On 11/19/2010 05:10 AM, Serge Hallyn wrote:
> Hey Tejun  :)

Hey, :-)

>> and in light of already working userland alternative and the
> 
> Here's where we disagree.  If you are right about a viable userland
> alternative ('already working' isn't even a preqeq in my opinion,
> so long as it is really viable), then I'm with you, but I'm not buying
> it at this point.
> 
> Seriously.  Truly.  Honestly.  I am *not* looking for any extra kernel
> work at this moment, if we can help it in any way.

What's so wrong with Gene's work?  Sure, it has some hacky aspects but
let's fix those up.  To me, it sure looks like much saner and
manageable approach than in-kernel CR.  We can add nested ptrace,
CLONE_SET_PID (or whatever) in pidns, integrate it with various ns
supports, add an ability to adjust brk, export inotify state via
fdinfo and so on.

The thing is already working, the codebase of core part is fairly
small and condor is contemplating integrating it, so at least some
people in HPC segment think it's already viable.  Maybe the HPC
cluster I'm currently sitting near is special case but people here
really don't run very fancy stuff.  In most cases, they're fairly
simple (from system POV) C programs reading/writing data and burning a
_LOT_ of CPU cycles inbetween and admins here seem to think dmtcp
integrated with condor would work well enough for them.

Sure, in-kernel CR has better or more reliable coverage now but by how
much?  The basic things are already there in userland.  The tradeoff
simply doesn't make any sense.  If it were a well separated self
sustained feature, it probably would be able to get in, but it's all
over the place and requires a completely new concept - the
quasi-ABI'ish binary blob which would probably be portable across
different kernel versions with some massaging.  I personally think the
idea is fundamentally flawed (just go through the usual ABI!) but even
if it were not it would require _MUCH_ stronger rationale than it
currently has to be even considered for mainline inclusion.

Maybe it's just me but most of the arguments for in-kernel CR look
very weak.  They're either about remote toy use cases or along the
line that userland CR currently doesn't do everything kernel CR does
(yet).  Even if it weren't for me, I frankly can't see how it would be
included in mainline.

== Questions to answer ==
1. In the email about in-kernel CR, which five pieces of work are listed in the sentence that begins "We can add nested ptrace"?
2. According to the email about in-kernel CR, what do the admins seem to think would work well enough for them?

== Given entries ==
Hf1 O4 Ti1 in P4/nmm
functional: r²SCAN
remark: doubtful
directionally averaged hole effective mass (harmonic mean): 0.655 m_0

C2H8MgN2O4S2 in P21/c, at 8 GPa
functional: rVV10
volume: 9.2 Å³/atom

Hg1 Pb1 Se6 Sn4 in P2/m
functional: MS-PBEl
E_form: -0.30 eV per atom

C6H4BBrO2 in C2/c
functional: r2SCAN+D3(BJ)
calculated band gap E_g: 3.89 eV

Al3 Cu1 Mo2 in P4/mmm
functional: PBEsol
K_0: 148 GPa

Au1 Ba4 Co1 in C2/m
functional: LDA
E_form: 0.04 eV per atom

BaRhSO6 in P312
functional: AM05
net magnetization: 0.00 Bohr magnetons per atom

Cd3Zn2Se4Te in Imm2
functional: HSE06
volume: 27.6 Å³/atom

Ge4 Ir1 Ni4 Pd1 Si2 in I4mm, +2.4% biaxial strain in the (100) plane, other dimensions held
functional: r²SCAN
density of electronic states g(E) within roughly 0.4 eV on either side of the Fermi level: 0.472 states/eV per atom
E_strain: 17.03 meV/atom
mean biaxial stress (tension positive): 7.677 GPa

Co4 Cr1 Ga3 in P4/mmm
functional: WC
density of electronic states g(E) within roughly 0.2 eV on either side of the Fermi level: 0.668 states/eV per atom
spin polarization near the Fermi level: 60.23 %
maximum atom-resolved spin moment: 1.518 Bohr magnetons

Cl4 Cu2 Mg1 in Aem2
functional: r2SCAN0
calculated direct gap E_g,dir: 3.872 eV

Hf1 Pt6 Y1 in Amm2
functional: BEEF-vdW
density of electronic states g(E) within roughly 0.4 eV on either side of the Fermi level: 0.484 states/eV per atom

Mo1 Se6 W2 in P-6m2
functional: LDA
calculated band gap E_g: 0.95 eV

Hf1 Pb1 Se3 in Pm-3m
functional: HLE16
remark: doubtful
directionally averaged hole effective mass (harmonic mean): 0.807 m_0

Cl6 In2 K1 Y1 in R3
functional: PBEsol
volume: 32.0 Å³/atom

TaMoCo5Cu in P4/mmm
functional: r2SCAN+SOC
net magnetization: 0.12 Bohr magnetons per atom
{"formula": "Cu2MgSe4Ti", "sg": "I-4", "case": "keeping the MgCu2TiS4 lattice", "xc": "DFT (PBEsol)", "remark": "doubtful", "mean electron effective mass [m_e]": 1.13}
{"formula": "BeHg2S5Zn2", "sg": "C2221", "xc": "DFT (PBEsol)", "mean electron effective mass [m_e]": 0.14}
{"formula": "C26H17F2NO4", "sg": "P-1", "xc": "rVV10", "remark": "doubtful", "mean electron effective mass [m_e]": 5.84}
{"formula": "C10H6Se2", "sg": "P-1", "xc": "rVV10", "mean electron effective mass [m_e]": 1.33}
{"formula": "F6SrZr", "sg": "Fm-3m", "xc": "DFT-LDA", "remark": "doubtful", "mean electron effective mass [m_e]": 3.11}
{"formula": "alpha-SeSn", "sg": "Pnma", "case": "+3.6% [100]/[010] shear strain", "xc": "GAM", "mean electron effective mass [m_e]": 0.18}
{"formula": "HfS4Sn", "sg": "P-3m1", "xc": "HSE06+D3(BJ)", "mean electron effective mass [m_e]": 0.62}
{"formula": "C7Si5Ti2", "sg": "R3m", "case": "under biaxial strain of -1.5% in the (0001) plane", "xc": "DFT (PBEsol)", "mean electron effective mass [m_e]": 0.55}
{"formula": "Cu3Lu3S5Se", "sg": "P31m", "case": "+4.5% [1-100]/[11-20] shear strain", "xc": "HSE06 hybrid DFT", "remark": "doubtful", "mean electron effective mass [m_e]": 0.62}
{"formula": "CN4Si2", "sg": "Aea2", "case": "+0.5% strain applied along the [010] axis", "xc": "WC", "mean electron effective mass [m_e]": 0.92}
{"formula": "Br4HgPbTl2", "sg": "C2/m", "xc": "HSE06 hybrid DFT", "mean electron effective mass [m_e]": 0.33}
{"formula": "Li2SiTe4Zn", "sg": "I-4", "xc": "HSE06 hybrid DFT", "remark": "doubtful", "mean electron effective mass [m_e]": 0.76}
{"formula": "Bi2Sb4O8BrCl", "sg": "I4/mmm", "xc": "DFT (PBEsol)", "mean electron effective mass [m_e]": 0.27}
{"formula": "NbVO5", "sg": "Cc", "case": "+3% uniaxial strain along [010]", "xc": "r2SCAN meta-GGA", "remark": "doubtful", "mean electron effective mass [m_e]": 1.88}
{"formula": "C20H16Br2", "sg": "P-1", "case": "-0.8% biaxial strain in the (001) plane", "xc": "rVV10", "remark": "doubtful", "mean electron effective mass [m_e]": 1.49}
{"formula": "CaSe2Zn", "sg": "I-42d", "xc": "WC", "mean electron effective mass [m_e]": 0.18}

== Task responses ==
1.
- Add nested ptrace
- Add CLONE_SET_PID (or whatever) in pidns
- Integrate it with various ns supports
- Add an ability to adjust brk
- Export inotify state via fdinfo

2. dmtcp integrated with condor